Norwich Congregational Church

UNITED CHURCH OF CHRIST • NORWICH, VERMONT

A Brief History of the Church

The Paul Revere bell, presented to the church in 1817 by Thomas Emerson, is one of six Revere bells remaining in Vermont. This bell has called people to worship and has struck the hours for nearly 200 years.
A drawing of the church when it was situated on the common, in front of the North and South Barracks of Norwich University (where the Marion Cross Elementary School now stands). The University is now situated at Northfield, Vermont. The church moved to its present site in 1852.
"Peaceful Night
(Church at Norwich, Vermont)"
Maxfield Parrish, 1950

June 1770: The First Church of Christ in Norwich, Vermont was gathered and organized by the Reverend Peter Powers. He served several parishes along the Connecticut River and traveled to them by canoe. He was a revolutionary with a price on his head who later moved to Deer Isle, Maine.

 

August 1775: The Reverend Lyman Potter was ordained and settled in as the first minister.  The first meeting house was located about one mile north of the present town center.

 

1817: A new church was built on the green facing west. The Paul Revere bell was hung in the belfry; it is the earliest in Vermont and the only one cast during Revere's lifetime. The steeple clock, made by Stephen Hasham, was crafted about this time. Hasham was a well-known clockmaker from Charlestown, NH.  At first, this congregation was called “The South Church in Norwich,” or, informally, “the church on the plain.”

 

1852: The church was moved to its present location and enlarged.
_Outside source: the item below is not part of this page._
* triclinic C20H34P4O18U2 [P-1, triclinic]: ML-r²SCAN+rVV10 shifted to the HSE06 gap long-wavelength birefringence 0.15
* monoclinic K5TlI6 [C2/m, monoclinic]: ML-r²SCAN shifted to the HSE06 gap + SOC long-wavelength birefringence 0.0019
* ZnLa2ZrO6 [R3]: ML-r²SCAN shifted to the HSE06 gap long-wavelength birefringence 0.06
* C7H5F2N3 [P-1]: ML-r²SCAN+rVV10 shifted to the HSE06 gap long-wavelength birefringence 0.5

In the old location, Norwich University students would ring the church bells at all hours of the day or night by tying a rope to the clapper from the fourth floor barracks window.

 

1853: The North Church Meeting House was closed and most of its members joined “the church on the plain.”

 

1891: Members voted to incorporate with the State of Vermont as The Congregational Church of Norwich.

 

1909: Under the leadership of a student pastor, William C.H. Moe, our local church covenant was revised to its present wording.

 

1949: The first Norwich Fair was held to begin raising money for the Parish Hall addition, which was built the following year.

 

1957: The Congregationalist and Christian Churches agreed to join with the Evangelical and Reformed Church to form a union, to be known as the United Church of Christ. The Norwich church approved this union in 1961.

 

May 1998: Mary Brownlow was called as the Associate Pastor of the church.

 

December 2001: Douglas S. Moore became the Pastor of the church.

 

On May 1, 2005 a Congregational Meeting passed the following resolution: We, the members of the Norwich Congregational Church, United Church of Christ, declare ourselves to be an open and affirming congregation.

 

On May 1, 2005 a Capital Campaign was begun to pay for the construction of an improved Parish Hall, Church Offices and Sunday School classrooms, and an elevator which were completed in 2007.

 

January 2009: Doug Moore retired and went on to interim ministry in New Orleans.  Later that year, a decision was made to return to a single minister model for the pastoral leadership of the church. Mary Brownlow concluded her ministry as Associate Pastor on January 31, 2010.

 

On May 23, 2010 the congregation voted to call the Rev. Mary Brownlow as pastor. She began as pastor on June 15, 2010.